Many early EDW implementations failed, either because these problems were technologically insurmountable, or because we grossly underestimated the level of effort to overcome these problems.
BI technology advancements
Over time, vendors began to improve the scalability of business intelligence technology. DBMS vendors developed MPP (Massively Parallel Processing) databases and other specialized technologies. These technology developments, coupled with open systems and lowering hardware and storage costs, greatly improved scalability. With the emergence of DBMS and OLAP scalability improvements, the bulk of the cost of building an EDW shifted to the job of collecting, integrating, and improving the quality of the data.
In response, vendors developed ETL (Extract, Transform, Load) and data integration technologies to automate and replace costly hand-coding in COBOL and other programming languages. In my opinion, ETL technologies made it practical to build an EDW.
Lessons learned
Despite the advancements in technology that emerged in the 1990’s, many BI and EDW programs still failed or achieved only marginal success.
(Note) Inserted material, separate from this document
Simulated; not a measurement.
{"formula": "Ba2CuSb2", "space_group": "C2/m", "property": "Mössbauer parameters", "of": {"nucleus": "121Sb"}, "method": {"name": "r²SCAN+rVV10", "program": "dft", "known_error": "In our tests its isomer shifts missed 16 measured ones by 0.5 mm/s on average, and its quadrupole couplings missed 83 measured ones of various elements, three of them Sb's, by 10% in the median."}, "notes": ["The parameters are for atoms at rest. Velocities are for the γ ray of 37.13 keV. The coupling is eQVzz, for the ground level's tabulated quadrupole moment Q of −543 mb (Stone, IAEA, INDC(NDS)-0833, 2021). A site's number counts its element's sites in the structure's order.", "The isomer shift is against InSb, from the density at the nucleus by a straight line that is fitted to the measured shifts of 16 sites. In our tests that line put InSb itself at +0.47 mm/s, and not at zero. How well it ranks similar crystals hasn't been tested.", "Spin–orbit coupling is left out, which can move the gradients at and beside Sb. In our tests it moved some heavy elements' by next to nothing, and Bi's in Bi₂Se₃ by over half."], "caution": "The crystal's structure or ground state is in some doubt; see the notes after the results.", "values": {"sites": {"Sb1": {"isomer_shift_mm_per_s": 0.89, "quadrupole_coupling_mm_per_s": -15.27, "Vzz_1e21_V_per_m2": 34.8, "asymmetry": 0.41, "Vzz_axis": "at 63° to its shortest bond (to Cu)"}, "Sb2": {"isomer_shift_mm_per_s": 1.22, "quadrupole_coupling_mm_per_s": -4.88, "Vzz_1e21_V_per_m2": 11.1, "asymmetry": 0.55, "Vzz_axis": "towards a neighbouring Cu"}}, "mean_isomer_shift_mm_per_s": 1.06}, "structure": {"cell": {"a": 12.474, "b": 4.623, "c": 12.083, "beta": 109.46}, "sites": [["Ba", "4i", 0.0842, 0, 0.4068], ["Ba", "4i", 0.3095, 0, 0.8579], ["Cu", "4i", 0.4212, 0, 0.1774], ["Sb", "4i", 0.047, 0, 0.9045], ["Sb", "4i", 0.3466, 0, 0.3521]], "relaxed_in": "r²SCAN+rVV10", "starting_structure": "a calculated one from the Alexandria database"}, "ground_state": {"method": "r²SCAN+rVV10", "program": "dft", "energy_above_hull_meV_per_atom": 30, "magnetic_order": "none"}, "notes_on_the_results": {"notes": ["By Löwdin's projections, Sb1's valence shell holds 1.56 s and 3.80 p electrons, of which the p orbital along the axis of Vzz holds 0.99 electrons, and the two across it 1.40 each on average; Sb2's valence shell holds 1.53 s and 3.97 p electrons, of which the p orbital along the axis of Vzz holds 1.29 electrons, and the two across it 1.34 each on average. These counts move charge from anions to cations, so they compare only between sites with like neighbours, and to about 0.03 electron. In our tests such counts followed large changes of a gradient, but not always those of about 10%. In a few test crystals an s electron was worth about −19 mm/s of shift, and a p electron +1.", "The remaining notes are on the crystal's structure and ground state.", "The ground state's bands, in r²SCAN+rVV10, touch or overlap only slightly, and that functional can close a real gap."]}, "run_times": {"this_property": ["r²SCAN+rVV10 single point with electric field gradients, 2 runs (10 atoms): 32 s (675 k-points) and 47 s (1,296 k-points) on 16 vCPUs (AMD EPYC).", "r²SCAN+rVV10 single point (10 atoms, 288 k-points): 24 s on 16 vCPUs (AMD EPYC).", "Together these used 27 vCPU-minutes."]}}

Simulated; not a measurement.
{"formula": "Na3Y3TcO8", "space_group": "R-3m", "property": "orbital make-up of the electronic states", "method": {"name": "r²SCAN, with Löwdin's projections of the states", "program": "our DFT code", "known_error": "In our tests on 61 crystals, our DFT code and VASP agreed within 0.05 eV on a centre and 1 point on a share nine times in ten, but another choice of orbitals often changes a share by 10 to 60% of itself, and typically moves a centre by 0.1 eV, or by 0.3 for an early metal's d and 0.7 for a metal's p."}, "notes": ["Our DFT code projects the states on free atoms' orbitals, made orthogonal by Löwdin's method, and our own script averages over energy, so counts and shares are approximate.", "A shell's centre is the mean energy of the middle 80% of its filled states, over all its element's atoms, and its marks are the means around their 10% and 90% points. Its count includes its share of the bonds, so a formally empty shell has one too.", "What a shell has below the lowest energy that is counted, as in the 2s bands of N, O and F, is left out, so its count can be short.", "Energies are from the valence-band top, and states are counted down to −12 eV. A shell may have gaps between its marks, so its centre is a mean and needn't be a level. Weight in a distant band can pull a mark far out, and the centre too.", "The shares of the highest filled and the lowest empty state are means over any states that are degenerate with them. Those within 0.3 eV can differ, since a flatter band nearby can outweigh that state.", "The rest of the states lies in shells that aren't named, such as most elements' outer s, or in no orbital, as between the atoms. Most metals' empty p shells aren't projected on, so their neighbours' counts and shares take in part of that weight.", "The d shell of Y is wide enough to take in part of the neighbours' states, so its weight in the filled states can be too high.", "The remaining notes are on the crystal's structure and ground state.", "r²SCAN can choose the wrong magnetic order, or give one to a crystal that really has none."], "caution": "The crystal's structure or ground state is in some doubt; see the notes after the results.", "values": {"filled_shells": {"Y 4d": {"electrons_per_atom": 1.2, "centre_eV": -3.71, "lower_mark_eV": -4.9, "upper_mark_eV": -2.6}, "Tc 4d": {"electrons_per_atom": 4.8, "centre_eV": -3.17, "lower_mark_eV": -5.2, "upper_mark_eV": -0.2}, "O 2p": {"electrons_per_atom": 5.0, "centre_eV": -3.16, "lower_mark_eV": -4.7, "upper_mark_eV": -2.0}}, "shares_within_0.3_eV_of_the_valence_band_top_percent": {"Tc 4d": 57, "O 2p": 38, "Y 4d": 2, "the rest": 3}, "shares_within_0.3_eV_of_the_conduction_band_bottom_percent": {"Tc 4d": 75, "O 2p": 18, "Y 4d": 5, "the rest": 3}, "shares_of_the_highest_filled_state_percent": {"Tc 4d": 53, "O 2p": 44, "Y 4d": 1, "the rest": 2}, "shares_of_the_lowest_empty_state_percent": {"Tc 4d": 72, "O 2p": 15, "Y 4d": 9, "the rest": 4}}, "structure": {"cell": {"a": 6.666, "c": 16.382}, "sites": [["Na", "9d", 0.5, 0, 0.5], ["Y", "9e", 0.5, 0, 0], ["Tc", "3a", 0, 0, 0], ["O", "6c", 0, 0, 0.2628], ["O", "18h", 0.1518, 0.8482, 0.0665]], "relaxed_in": "r²SCAN", "starting_structure": "a calculated one from the Alexandria database"}, "ground_state": {"method": "r²SCAN", "program": "our DFT code", "energy_above_hull_meV_per_atom": 59, "magnetic_order": "antiferromagnetic"}, "notes_on_the_results": {"notes": ["The remaining notes are on the crystal's structure and ground state.", "Without a U, the gap in r²SCAN of a compound with moments on an open d shell can be several times too narrow."]}, "run_times": {"this_property": ["Our DFT code, r²SCAN single point with density of states (30 atoms, 48 k-points, 486-point k-mesh for the density of states, spin-polarised): 56 s on 16 vCPUs (AMD EPYC)."]}}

It’s fair to say that BI applications tended to see poorer quality business requirements than transactional applications that supported well defined business processes. Through the experience of developing a number of these systems, I found and used some basic data architecture principles to mitigate the risk, biasing the systems to be:
- Inclusive - biased toward collecting more data than less to lessen the probability of expensive rewrites to accommodate latent data requirements.
- Non-destructive - biased toward preserving source data, not overwriting with transformed data so that the system can accommodate business rule changes without going back to reacquire data, if it still exists in source systems.
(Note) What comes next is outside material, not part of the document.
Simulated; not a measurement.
{"formula": "Na2Pu2TiSe6", "space_group": "C2/m", "property": "band gap", "method": {"name": "HSE06, without phonons or spin–orbit coupling", "program": "dft", "known_error": "We have no test on such magnets, and in our tests on four magnetic dioxides of actinides HSE06 missed the measured gap by 0.3 eV on average."}, "notes": ["The least direct gap is taken within one spin.", "HSE06 with spin–orbit coupling isn't set up here for magnets.", "Spin–orbit coupling, which is left out, splits a partly filled f shell, and may change this gap markedly.", "Coordinates of k are in the reciprocal axes of the conventional cell.", "The remaining notes are on the crystal's structure and ground state.", "A partly filled 5f shell has several states in r²SCAN, and a calculation can end in one that is up to 0.1 eV per atom above the lowest, with another gap and another ranking of the magnetic orders.", "r²SCAN puts the filled 5f levels of plutonium too high and the empty ones too low, which can close a gap, and then makes its magnetic order unreliable.", "r²SCAN+rVV10 can give a metal moments that are too large, or that the real one lacks, and can choose the wrong order."], "caution": "The crystal's structure or ground state is in some doubt; see the notes after the results.", "structure": {"cell": {"a": 7.099, "b": 11.981, "c": 7.198, "beta": 109.48}, "sites": [["Na", "4g", 0, 0.1729, 0], ["Pu", "4h", 0, 0.3332, 0.5], ["Ti", "2c", 0, 0, 0.5], ["Se", "4i", 0.2231, 0, 0.2778], ["Se", "8j", 0.2311, 0.1521, 0.7268]], "relaxed_in": "r²SCAN+rVV10", "starting_structure": "a calculated one from the Alexandria database"}, "values": {"band_gap_eV": 0.8, "gap_type": "indirect", "valence_top_at": "Γ", "conduction_bottom_at": "zone-boundary point k = (0, 1, 0)", "least_direct_gap_eV": 1.16, "least_direct_gap_at": "Γ", "band_gap_with_spin_orbit_eV": null}, "ground_state": {"method": "r²SCAN+rVV10", "program": "dft", "energy_above_hull_meV_per_atom": 62, "band_gap_eV": 0.0, "band_gap_with_spin_orbit_eV": 0.0, "magnetic_order": "ferromagnetic", "kind_of_order_is_decided_in_this_method": false}, "notes_on_the_results": {"notes": ["Both edges belong to the majority spin.", "The structure was relaxed as a metal's, since r²SCAN+rVV10 leaves it no gap.", "The remaining notes are on the crystal's structure and ground state.", "The ground state's moments on plutonium are the spins alone, without the orbital moments that spin–orbit coupling brings. The real moments on plutonium, and their order, may be quite different, or they may vanish.", "The magnetic order is undecided, since the lowest states are too close to rank with confidence.", "The ground state's bands, in r²SCAN+rVV10, touch or overlap only slightly, and that functional can close a real gap.", "Spin–orbit coupling takes the ground state's density of states at the Fermi level from 0.04 to 0.10 per eV per atom."]}, "run_times": {"this_property": ["HSE06 single point with band energies (11 atoms, 63 k-points, bands at 5 k-points, spin-polarised): 27 min on 16 vCPUs (Intel Xeon).", "HSE06 single point with band energies (11 atoms, 63 k-points, bands at 5 k-points, spin-polarised): 8.8 min on 32 vCPUs (Intel Xeon).", "PBEsol+U single point, 2 runs (11 atoms, 8 k-points, spin-polarised): 40 to 81 s each on 4 vCPUs (Intel Xeon).", "PBEsol+U search for the lowest filling of the orbitals (11 atoms, 8 k-points, spin-polarised, light settings): 88 s on 4 vCPUs (Intel Xeon).", "Together these used 12 vCPU-hours."]}}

- Granular - biased toward storing data at a sufficient grain or level of detail to permit later reformulation or reaggregation.
These principles emerged largely to prevent cost overruns and to deliver flexibility to meet unanticipated future needs.
Measuring success
Although it is generally agreed that many early EDW programs were less than successful, surprisingly little has been written about how to measure the success of an EDW program. Some EDW programs were considered a success merely because they completed without being canceled!
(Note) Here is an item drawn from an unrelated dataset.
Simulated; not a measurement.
{"formula": "Rb3BAs2", "space_group": "C2/c", "property": "orbital make-up of the electronic states", "method": {"name": "r²SCAN+rVV10, with Löwdin's projections of the states", "program": "our DFT code", "known_error": "In our tests on 61 crystals, our DFT code and VASP agreed within 0.05 eV on a centre and 1 point on a share nine times in ten, but another choice of orbitals often changes a share by 10 to 60% of itself, and typically moves a centre by 0.1 eV, or by 0.3 for an early metal's d and 0.7 for a metal's p."}, "notes": ["Our DFT code projects the states on free atoms' orbitals, made orthogonal by Löwdin's method, and our own script averages over energy, so counts and shares are approximate.", "A shell's centre is the mean energy of the middle 80% of its filled states, over all its element's atoms, and its marks are the means around their 10% and 90% points. Its count includes its share of the bonds, so a formally empty shell has one too.", "Energies are from the valence-band top, and states are counted down to −17 eV. A shell may have gaps between its marks, so its centre is a mean and needn't be a level. Weight in a distant band can pull a mark far out, and the centre too.", "The shares of the highest filled and the lowest empty state are means over any states that are degenerate with them. Those within 0.3 eV can differ, since a flatter band nearby can outweigh that state.", "These states are calculated without spin–orbit coupling, which would split Rb 4p.", "The remaining notes are on the crystal's structure and ground state.", "The gap in r²SCAN+rVV10 is typically 20 to 30% too narrow, by our tests."], "caution": "Some of these results are doubtful; see the notes after them.", "structure": {"cell": {"a": 9.693, "b": 9.356, "c": 9.621, "beta": 111.25}, "sites": [["Rb", "4e", 0, 0.1502, 0.25], ["Rb", "8f", 0.2058, 0.447, 0.9833], ["B", "4e", 0, 0.7833, 0.25], ["As", "8f", 0.126, 0.2201, 0.6421]], "relaxed_in": "r²SCAN+rVV10", "starting_structure": "a calculated one from the Materials Project"}, "values": {"filled_shells": {"Rb 4p": {"electrons_per_atom": 6.0, "centre_eV": -11.7, "lower_mark_eV": -12.1, "upper_mark_eV": -11.4}, "B 2p": {"electrons_per_atom": 2.5, "centre_eV": null, "lower_mark_eV": null, "upper_mark_eV": -1.7}, "As 4s": {"electrons_per_atom": 1.6, "centre_eV": -9.47, "lower_mark_eV": -11.3, "upper_mark_eV": -3.9}, "As 4p": {"electrons_per_atom": 4.1, "centre_eV": -1.44, "lower_mark_eV": -4.0, "upper_mark_eV": -0.2}}, "shares_within_0.3_eV_of_the_valence_band_top_percent": {"As 4p": 93, "B 2p": 1, "the rest": 6}, "shares_within_0.3_eV_of_the_conduction_band_bottom_percent": {"B 2p": 24, "As 4p": 8, "As 4s": 6, "the rest": 62}, "shares_of_the_highest_filled_state_percent": {"As 4p": 97, "the rest": 3}, "shares_of_the_lowest_empty_state_percent": {"As 4s": 20, "As 4p": 1, "the rest": 80}}, "ground_state": {"method": "r²SCAN+rVV10", "program": "our DFT code", "energy_above_hull_meV_per_atom": 0, "magnetic_order": "none"}, "notes_on_the_results": {"notes": ["Part of B 2p lies far down, among the s bands, which pull its lower mark down to −10.0 eV, and can pull its centre too, which comes out at −3.49 eV, so neither is given as a value.", "The highest energy at which Rb 4p holds most of the states is −11.37 eV, and the next band begins 0.40 eV above that.", "The rest of the states lies in shells that aren't named, such as most elements' outer s, or in no orbital, as between the atoms. At the conduction-band bottom it is so large that the named shells are a poor description. Most metals' empty p shells aren't projected on, so their neighbours' counts and shares take in part of that weight."]}, "run_times": {"this_property": ["Our DFT code, r²SCAN+rVV10 single point with density of states (12 atoms, 48 k-points, 567-point k-mesh for the density of states): 32 s on 16 vCPUs (AMD EPYC)."]}}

In 2006, I co-authored a TDWI article on Data Warehouse Service-Level Agreements that explored data warehouse SLAs—their benefits, the areas of quality they should cover, and some of the implications and solution components for successful implementation. Readers may refer to the article for more details, but it has been my experience that because an EDW is a shared platform, the SLAs must stratify the differing uses of the data, and the architecture must compensate for the resulting resource conflicts. SLAs potentially provide some relatively objective measures of success.
Overall perspective
This article is a reflection and commentary on the evolution of BI in the 1990’s, with a particular emphasis on OLAP, data warehousing and ETL technologies.
One might argue that, excepting OLAP, this article overlooks the problem of providing access to the data by the user community. It might also be argued that the definition of BI for this article is too narrow, as it does not consider the impact of the web. But these are topics best left to another article.